Teacher Shawn Tolley combines his two passions – music and computer science – to show fifth- and sixth-graders how to mix and master music, record audio tracks, synthesize sound and create electronic music.
The result is teaching creative right-brain thinkers how to engage in concrete left-brain activities while also using music to teach technology, and a little math.
“This is my idea of how STEM works in music,” said Tolley, Stevens Elementary School’s music teacher.
Tolley’s before- and after-school program is the first one in Spokane Public Schools that combines music components with the nationwide initiative to improve science, technology, engineering and mathematics education. Teachers throughout the district will meet with Tolley in two weeks to learn how to teach electronica to their elementary-school students.
“He’s doing some innovative stuff,” said Lisa White, district director of after-school programs. “Everything that we are shown inside of media – a movie or an ad or a phone – everything has sound and it evokes an emotion. When a teacher can connect sound to a lesson, that’s really powerful.”
Tolley’s students, who dream of being a disc jockey, a video game designer, a sound technician or audio engineer, are getting an early start with this new program; 24 are enrolled in the Electronic Music Club. The students will perform a concert in May with some assistance from the school choir.
Just a couple months into the program, students are already learning how to record music, move around audio tracks and manipulate sounds.
Faith White, 10, wrinkles her forehead and stares intently into her computer screen during the club’s after-school program.

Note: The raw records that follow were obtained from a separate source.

AsHSr$_2$ (P2$_1$/c, No. 14)
functional: r2SCAN+rVV10 shifted to the HSE06 gap
n (λ = 589 nm, E at 3° to c): 2.82
index of refraction along b at a wavelength of 589 nm: 2.83
principal refractive index at 589 nm (axis close to the bc-plane normal): 2.93

BaO$_4$SrZr (I4mm, No. 107)
functional: r2SCAN shifted to the HSE06 gap
index of refraction at 589 nm for light polarized perpendicular to the c-axis: 1.97
refractive index at 589 nm for light polarized along c: 2.02

KNi$_3$O$_{11}$P$_3$ (P2$_1$/c, No. 14)
functional: r2SCAN+U shifted to the HSE06 gap
refractive index for 589 nm light polarised at an angle of 5° to the a-axis: 1.71
refractive index n for 589 nm light polarised almost normal to the a–b plane: 1.72
index of refraction along b at a wavelength of 589 nm: 1.74

C10H5BrO3 (P-1)
functional: r2SCAN+rVV10 shifted to the HSE06 gap
n (λ = 589 nm, E at 14° to b): 1.57
refractive index for 589 nm light polarised at an angle of 20° to the a-axis: 2.09
n (λ = 589 nm, E at 19° to c): 2.24

CoCrRb$_2$Se$_4$ (Fddd, No. 70)
functional: r2SCAN+rVV10 shifted to the HSE06 gap
RI at 589 nm (along a): 2.96
index of refraction along b at a wavelength of 589 nm: 2.28
refractive index at 589 nm for light polarized along c: 2.50

CsI$_4$ (P2$_1$/c, No. 14)
functional: r2SCAN+rVV10 shifted to the HSE06 gap
n (λ = 589 nm, E at 43° to c): 1.86
refractive index for 589 nm light polarised at an angle of 18° to the a-axis: 3.25
index of refraction along b at a wavelength of 589 nm: 3.36

Cu$_2$Se$_3$Si (Cc, No. 9)
functional: r2SCAN shifted to the HSE06 gap
refractive index for 589 nm light polarised at an angle of 44° to the a-axis: 3.26
index of refraction along b at a wavelength of 589 nm: 3.55
n (λ = 589 nm, E at 26° to c): 3.64

Cl$_8$Fe$_2$Po (C2/m, No. 12)
functional: r2SCAN+U+rVV10 shifted to the HSE06 gap
index of refraction along b at a wavelength of 589 nm: 2.07
refractive index for 589 nm light polarised at an angle of 12° to the a-axis: 2.22
n (λ = 589 nm, E at 13° to c): 2.29

FrGdS$_4$ (P4/nbm, No. 125)
functional: r2SCAN+rVV10 shifted to the HSE06 gap
index of refraction at 589 nm for light polarized perpendicular to the c-axis: 2.59
refractive index at 589 nm for light polarized along c: 2.26

C$_{32}$H$_{36}$N$_2$ (P-1, No. 2)
functional: r2SCAN+rVV10 shifted to the HSE06 gap
n (λ = 589 nm, E at 51° to b): 1.60
n (λ = 589 nm, E at 28° to c): 1.91
refractive index for 589 nm light polarised at an angle of 37° to the a-axis: 3.11

C$_{34}$H$_{22}$N$_4$O$_8$ (P-1, No. 2)
functional: r2SCAN+rVV10 shifted to the HSE06 gap
n (λ = 589 nm, E at 14° to b): 1.66
refractive index at 589 nm normal to the bc plane: 1.98
n (λ = 589 nm, E at 11° to c): 2.17

Cs$_3$O$_6$RbSe$_2$ (P-3m1, No. 164)
functional: r2SCAN+rVV10 shifted to the HSE06 gap
index of refraction at 589 nm for light polarized perpendicular to the c-axis: 1.74
refractive index at 589 nm for light polarized along c: 1.66

OsCl2F2 (Cmmm)
functional: r2SCAN+rVV10 shifted to the HSE06 gap
RI at 589 nm (along a): 1.99
index of refraction along b at a wavelength of 589 nm: 2.09
refractive index at 589 nm for light polarized along c: 2.47

Cl$_2$I$_2$Ta (Immm, No. 71)
functional: r2SCAN+rVV10 shifted to the HSE06 gap
RI at 589 nm (along a): 2.83
index of refraction along b at a wavelength of 589 nm: 2.51
refractive index at 589 nm for light polarized along c: 2.54

BaCuCmO$_2$(BO$_3$) (P4bm, No. 100)
functional: r2SCAN shifted to the HSE06 gap
index of refraction at 589 nm for light polarized perpendicular to the c-axis: 2.27
refractive index at 589 nm for light polarized along c: 1.92

Cu$_2$LuO$_2$Se$_2$Tm (P4mm, No. 99)
functional: r2SCAN shifted to the HSE06 gap
index of refraction at 589 nm for light polarized perpendicular to the c-axis: 2.85
refractive index at 589 nm for light polarized along c: 2.70

AgCu$_2$F$_6$ (P2$_1$/c, No. 14)
functional: r2SCAN shifted to the HSE06 gap
n (λ = 589 nm, E at 43° to c): 1.81
index of refraction along b at a wavelength of 589 nm: 2.07
refractive index for 589 nm light polarised at an angle of 25° to the a-axis: 2.08

C$_{14}$H$_6$Cl$_2$F$_4$N$_6$ (P2$_1$/c, No. 14)
functional: r2SCAN+rVV10 shifted to the HSE06 gap
index of refraction along b at a wavelength of 589 nm: 1.94
refractive index for 589 nm light polarised at an angle of 6° to the a-axis: 1.94
refractive index n for 589 nm light polarised almost normal to the a–b plane: 2.99

triclinic C₁₁H₈CdClN₃S (P-1, No. 2)
functional: r2SCAN+rVV10 shifted to the HSE06 gap
refractive index for 589 nm light polarised at an angle of 20° to the a-axis: 1.72
n (λ = 589 nm, E at 18° to c): 1.91
n (λ = 589 nm, E at 37° to b): 2.16

F$_4$KRh (C2/c, No. 15)
functional: r2SCAN shifted to the HSE06 gap
principal refractive index at 589 nm (axis close to the bc-plane normal): 1.70
n (λ = 589 nm, E at 4° to c): 1.80
index of refraction along b at a wavelength of 589 nm: 1.82

F$_6$PdZr (P-31c, No. 163)
functional: r2SCAN shifted to the HSE06 gap
index of refraction at 589 nm for light polarized perpendicular to the c-axis: 1.59
refractive index at 589 nm for light polarized along c: 1.62

KTl2VSe4 (I-42m)
functional: r2SCAN+rVV10 shifted to the HSE06 gap
index of refraction at 589 nm for light polarized perpendicular to the c-axis: 3.58
refractive index at 589 nm for light polarized along c: 2.88

IrPTe (P2$_1$/c, No. 14)
functional: r2SCAN shifted to the HSE06 gap
index of refraction along b at a wavelength of 589 nm: 4.74
refractive index n for 589 nm light polarised almost normal to the a–b plane: 4.76
refractive index for 589 nm light polarised at an angle of 6° to the a-axis: 5.39

ScSe$_3$Y (Pnma, No. 62)
functional: r2SCAN shifted to the HSE06 gap
RI at 589 nm (along a): 3.20
index of refraction along b at a wavelength of 589 nm: 3.10
refractive index at 589 nm for light polarized along c: 3.08

C4H5N3O4S (P21/c)
functional: r2SCAN+rVV10 shifted to the HSE06 gap
refractive index for 589 nm light polarised at an angle of 23° to the a-axis: 1.55
index of refraction along b at a wavelength of 589 nm: 1.85
n (λ = 589 nm, E at 17° to c): 1.92

K$_2$Co(SeO$_4$)$_2$·6H$_2$O (P2$_1$/c, No. 14)
functional: r2SCAN+U shifted to the HSE06 gap
index of refraction along b at a wavelength of 589 nm: 1.58
refractive index at 589 nm normal to the bc plane: 1.58
refractive index at 589 nm for light polarized along c: 1.59

CuGa$_2$O$_{10}$Se$_3$ (Pmna, No. 53)
functional: r2SCAN shifted to the HSE06 gap
RI at 589 nm (along a): 1.93
index of refraction along b at a wavelength of 589 nm: 1.82
refractive index at 589 nm for light polarized along c: 1.81

O$_8$OsTc$_2$ (P-3m1, No. 164)
functional: r2SCAN+rVV10 shifted to the HSE06 gap
index of refraction at 589 nm for light polarized perpendicular to the c-axis: 1.70
refractive index at 589 nm for light polarized along c: 3.51

Be$_3$O$_5$Rb$_4$ (C2/c, No. 15)
functional: r2SCAN shifted to the HSE06 gap
index of refraction along b at a wavelength of 589 nm: 1.65
refractive index for 589 nm light polarised at an angle of 58° to the a-axis: 1.66
n (λ = 589 nm, E at 30° to c): 1.67

C$_6$H$_8$Cl$_2$N$_2$Pt (P2/c, No. 13)
functional: r2SCAN+rVV10 shifted to the HSE06 gap
n (λ = 589 nm, E at 11° to c): 1.78
refractive index for 589 nm light polarised at an angle of 15° to the a-axis: 1.94
index of refraction along b at a wavelength of 589 nm: 1.94

Na3La9O3(BO3)8 (P-62m)
functional: r2SCAN shifted to the HSE06 gap
index of refraction at 589 nm for light polarized perpendicular to the c-axis: 1.88
refractive index at 589 nm for light polarized along c: 1.82

Ge$_5$Nb$_4$Pt$_5$ (I-4, No. 82)
functional: r2SCAN shifted to the HSE06 gap
index of refraction at 589 nm for light polarized perpendicular to the c-axis: 5.95
refractive index at 589 nm for light polarized along c: 5.83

“I’ve been interested in how music can work in electronics,” White said. “I want to make music for a video game when I get older, and it shows me how to do that stuff.”
White likes the music in children’s animated video games, so she hopes to make that her niche.
Daniel Grisham, who also wants to work in the gaming industry, is learning more about math through the program.
“We use a lot of ratios in recording,” the 12-year-old said. “I’m almost positive there’s not a day I come here that I don’t use ratios.”